# A Science Question About Gravity

#### Tiburon

##### Well-known member
Got it. But when we try to account for the effect of air resistance, do we do so by subtracting r from f or by subtracting r from a? Why is the equation, a=(f-r)/m, rather than a=(f/m)-r?

Suppose, for example, the force wasn't constant, as with gravity, but just an initial push (as with two sleds on a flat surface). The air resistance wouldn't affect the force, then, but it would affect the acceleration. (To maybe make the point clearer, let's say the sleds got the initial push, then went through a vacuum, then encountered air resistance.) Would it still make sense to subtract r from f?
I agree it should be a=(f/m)-r regardless of whether it's travelled through a vacuum.

#### LifeIn

##### Well-known member
Got it. But when we try to account for the effect of air resistance, do we do so by subtracting r from f or by subtracting r from a? Why is the equation, a=(f-r)/m, rather than a=(f/m)-r?
Because that's not how physics works. The effect of air resistance is to exert a force on the object moving through the air. That force is independent of the mass of the object. The effect of that force on the acceleration, however, is dependent on the mass of the object.
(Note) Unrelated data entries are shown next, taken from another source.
Computed values

| Compound | Symmetry | Case | Method | Remark | Result |
|---|---|---|---|---|---|
| Ba<sub>2</sub>Ag<sub>4</sub>Sn<sub>3</sub>Ge | P-4m2, no. 115 | Ag<sub>Sn</sub><sup>0</sup> (4-fold site), 30-atom cell, chemical potentials of the pure elements | HSE06 | doubtful: it includes the strain energy of another functional's geometry | formation energy 0.5 eV |
| CdZn<sub>2</sub>SeTe<sub>2</sub> | I-4m2, no. 119 | - | LDA | - | electron effective mass 0.05 mₑ |
| selenium monosulfide (SeS) | P2<sub>1</sub>2<sub>1</sub>2<sub>1</sub>, no. 19 | - | r2SCAN+D3(BJ) | - | lattice constant a 6.803 angstrom; unit-cell edge length b 7.367 angstrom; lattice parameter c 8.440 angstrom |
| Fe<sub>2</sub>Co<sub>3</sub> (0001) surface | R-3m, no. 166 | 8.1 Å thick film | LDA | - | net magnetic moment μ 2.1 μB/atom |
| VWSi<sub>4</sub> | P4/mmm, no. 123 | - | PET-MAD-S 1.6 (machine-learned potential) | - | formation energy per atom -0.4 eV/atom |
| zinc-blende indium monoantimonide | - | Pd<sub>In</sub>, 1 out of 16 | PBEsol | doubtful | ΔE<sub>sub</sub> 0.6 eV |
| Ca<sub>2</sub>ZnN<sub>2</sub> (100) surface | I4/mmm, no. 139 | 5.3 Å thick film | r2SCAN | - | vacuum work function 3.6 eV |
| Hf<sub>2</sub>ZrNbN<sub>4</sub> (11-20) surface | R-3m, no. 166 | 4.7 Å thick film | PBEsol | - | mean density of states in a window of roughly ±0.2 eV centred on E<sub>F</sub> 0.615 states/eV per atom |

Suppose, for example, the force wasn't constant, as with gravity, but just an initial push (as with two sleds on a flat surface). The air resistance wouldn't affect the force, then, but it would affect the acceleration.
In that case f1 = f2 = 0 and the equations still hold, even on a flat surface. Therefore the acceleration would be (0-r)/m, or -r/m, which is a negative number, meaning the velocity is decreasing.

#### The Pixie

##### Well-known member
The way a blade works is the pressure causes the ice the melt (Le Chatelier's principle, as ice is less dense than water), and the water acts as a lubricant.

Is it possible that a greater weight enhances that effect, perhaps by producing more water or producing it faster?